__REQUIRED ACTION__. According to the text on leakages in customers' water supply systems, what maximum pressure, in bars, are PN 10 pipes designed to withstand?

__EXTRACT__.
______

It should be noted that all water supply systems, in this case inclusive of the mini supply system of customers, are susceptible to develop leakages.

However, in the absence of smart water metering, the responsibility of operation and maintenance of these systems is up-to a customer’s utility meter. This is rightly so because the design, choice of pipe and plumbing material and installation of fixtures is to the customer’s preference.

The most obvious cause of leakages on the pipe network after the meter is the use of poor-quality pipes not fit for the purpose. Pipes are classified according to the maximum pressure they can withstand depending on their wall thickness. As such, we have Pressure Nominal (PN) of 4, 6, 10, etc. pipes. In view of the recommended standard for utilities to deliver water to customers at a pressure of at least 2.5 bars (or approximately 25m head of water), it is advisable that the selection of the pipes to be used for the mini water system at the customer’s premises match the prevailing pressure from the supplying utility.

However, because most water supply systems in developing countries have not installed pressure monitoring and pressure regulating systems, this makes it very hard to properly ascertain the prevailing pressures in their water supply networks. As a consequence, therefore, pressure variations reaching a customer’s meter point are expected periodically. Considering the above, experience has shown that PN 10 pipes, which are designed to withstand maximum pressures of up to 10 bars or approximately 100m head of water are the most suited for this purpose. Therefore, the use of pipes with lower pressure nominal than 10 is not encouraged, as it is more susceptible to develop leakages.

Since it is advisable to lay these pipes underground, usually when they develop leakages the water lost via those leaking pores percolates into the ground and rarely rises to the surface for customers to immediately notice.

Overflowing Customer Tanks

Most customers store water in overhead tanks for use in case water supply is off from the water utility. These tanks, owing to wear and tear can become faulty and consequently begin to overflow. These tanks are controlled by ball valves from overflowing. These tanks are controlled by ball valves from overflowing. However, when these ball valves become faulty, they no longer can control the filling of water into the tanks, resulting into overflows.

______

__PROVIDED MATERIAL__.

and were 0.45 eV off for electrons and 0.53 for holes (root mean square), with the largest misses on wide gaps. Their differences between two substrates under one metal beat predicting none, though for electrons only narrowly without the gaps of over 5 eV, but those between two metals on one substrate didn't: they were 0.44 eV off against 0.38, though 70% of those measured at 0.2 eV or more had the right sign. The works were compared with those of 62 pairs, mostly from liquid drops on ceramics or glass and then raised by 28% (the median by which the solid metals' calculated surface energies exceed their liquids' measured surface tensions), and were 0.76 J/m² too high on average, most of all on nitrides, SiC and diamond, and their differences were worse than predicting none (1.04 against 0.54 J/m²). The dipole is unchecked. Where two metals' barriers were calculated to differ by 0.65 eV or more, the measured difference was typically a third of that, so a ranking of metals is the calculation's, and may not hold in real contacts. The 25 electron barriers that were calculated at 0.6 eV or less, with 1.5 eV or more for holes, were 0.5 eV too low on average. About a fifth of the library was added after this comparison: most of its magnets, ordered alloys and semimetals, every crystal of over 24 atoms, and those with Pr, Nd or a noble gas. Eleven electron barriers with those metals, seven of them Cr's, were then 0.77 eV off, or 0.43 without Cr on BN, which was 2.2 eV too low. Three more were stopped unfinished.", "properties": {"electron barrier": {"bar": "missed, with an error in a change of substrate of 0.63 eV, against a bar of 0.40 and 1.31 for predicting no change", "least_change_taken_as_resolved": "0.65 eV"}, "hole barrier": {"bar": "missed, with an error in a change of substrate of 0.80 eV, against a bar of 0.40 and 1.71 for predicting no change", "least_change_taken_as_resolved": "0.8 eV"}}, "failed": {"a barrier's change between two metals on one substrate": "an error of 0.44 eV, against a bar of 0.40 and 0.38 for predicting no change", "work of separation": "an error in a change of 1.04 J/m², against a bar of 0.45 and 0.54 for predicting no change"}}, "known_limit": "Against measurements of liquid metals on crystals with a gap, this method's works of separation did worse than predicting no change. They are those of ideal, clean faces, and can be many times the measured ones, above all on diamond, SiC and nitrides.", "warnings": ["Spin–orbit coupling may close or invert HgCdTe₂'s gap, which these edges don't allow for, so they may be out by a few tenths of an eV.", "Under this face, HgCdTe₂'s ordered cell has planes with unlike shares of Hg and Cd, where a random alloy's are alike. So its bare levels and the values belong to this ordering and ending, and needn't be the alloy's.", "HgCdTe₂ is a small ordered cell, which stands for a crystal whose mixed atoms are usually disordered. Its gap and band edges may differ from a random one's by a few tenths of an eV.", "Nothing tests how far the two crystals would react in time, or whether this interface could be grown. Other faces, endings or oxygen contents can give very different values."], "caution": "Some of these results are doubtful; see the notes after them.", "substrate": {"formula": "HgCdTe2", "space_group": "P-4m2", "lattice_lengths_A": [4.609, 4.609, 6.555], "face": "(100)", "cells_in_the_ending": 1, "outer_planes_before_relaxing": "HgTe, CdTe at 2.3 Å", "on_the_relaxed_bare_face": "each element's outermost atom lies at a depth of 0.0 Å for Te, 0.8 Å for Hg and 2.4 Å for Cd", "hse06_gap_eV": 0.43, "r2scan_rvv10_gap_without_spin_orbit_coupling_eV": 0.29, "spin_orbit_coupling_included": true, "bare_ionisation_energy_eV": 5.21, "bare_electron_affinity_eV": 4.78}, "film": {"formula": "MoGe2", "space_group": "Pnma", "lattice_lengths_A": [6.334, 3.451, 8.56], "face": "(001)", "cells_in_the_ending": 1, "outer_planes_before_relaxing": "Ge, Mo at 0.3 Å, Mo at 1.7 Å, Ge at 2.0 Å", "on_the_relaxed_bare_face": "each element's outermost atom lies at 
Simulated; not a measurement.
{"formula": "Mo2AsP3", "space_group": "Cm", "property": "Bader charges", "method": {"name": "r²SCAN, with Bader's analysis of the density", "program": "our DFT code", "known_error": "In our tests on over 100 crystals, our DFT code's and VASP's mean charges of an element differed by 0.01 e in the median, and by about 0.3 e at most, in perchlorates, where our DFT code's match a calculation with all the electrons."}, "notes": ["Sites are numbered by element in the order of the structure's list, and are given only where an element's atoms differ by 0.05 e or more.", "A Bader charge is not an oxidation state: in a salt it's usually smaller, and in an alloy it also counts how the atoms share the space.", "Our own script averages the atoms' charges, and gives any maximum of the density on a bond between two like atoms of a non-metal or metalloid to those atoms.", "Electrons between the atoms, as in an electride, count as an atom's unless the density has a maximum there."], "values": {"mean_charges_e": {"Mo": 0.86, "As": -0.23, "P": -0.5}, "charges_of_unlike_sites_e": {"P1": -0.56, "P2": -0.52, "P3": -0.41}, "mean_basin_volumes_Å3": {"Mo": 13.5, "As": 17.5, "P": 15.8}}, "structure": {"cell": {"a": 11.361, "b": 3.182, "c": 5.079, "beta": 90.8}, "sites": [["Mo", "2a", 0, 0, 0], ["Mo", "2a", 0.1818, 0, 0.5093], ["As", "2a", 0.388, 0, 0.3082], ["P", "2a", 0.5253, 0, 0.6345], ["P", "2a", 0.6588, 0, 0.1267], ["P", "2a", 0.789, 0, 0.8123]], "relaxed_in": "r²SCAN", "starting_structure": "a calculated one from the Materials Project"}, "ground_state": {"method": "r²SCAN", "program": "our DFT code", "energy_above_hull_meV_per_atom": 31, "magnetic_order": "none"}, "run_times": {"this_property": ["Our DFT code, r²SCAN single point with Bader charges (6 atoms, 1,080 k-points): 40 s on 4 vCPUs (AMD EPYC)."]}}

______

__ANSWER__. Up to 10 bars.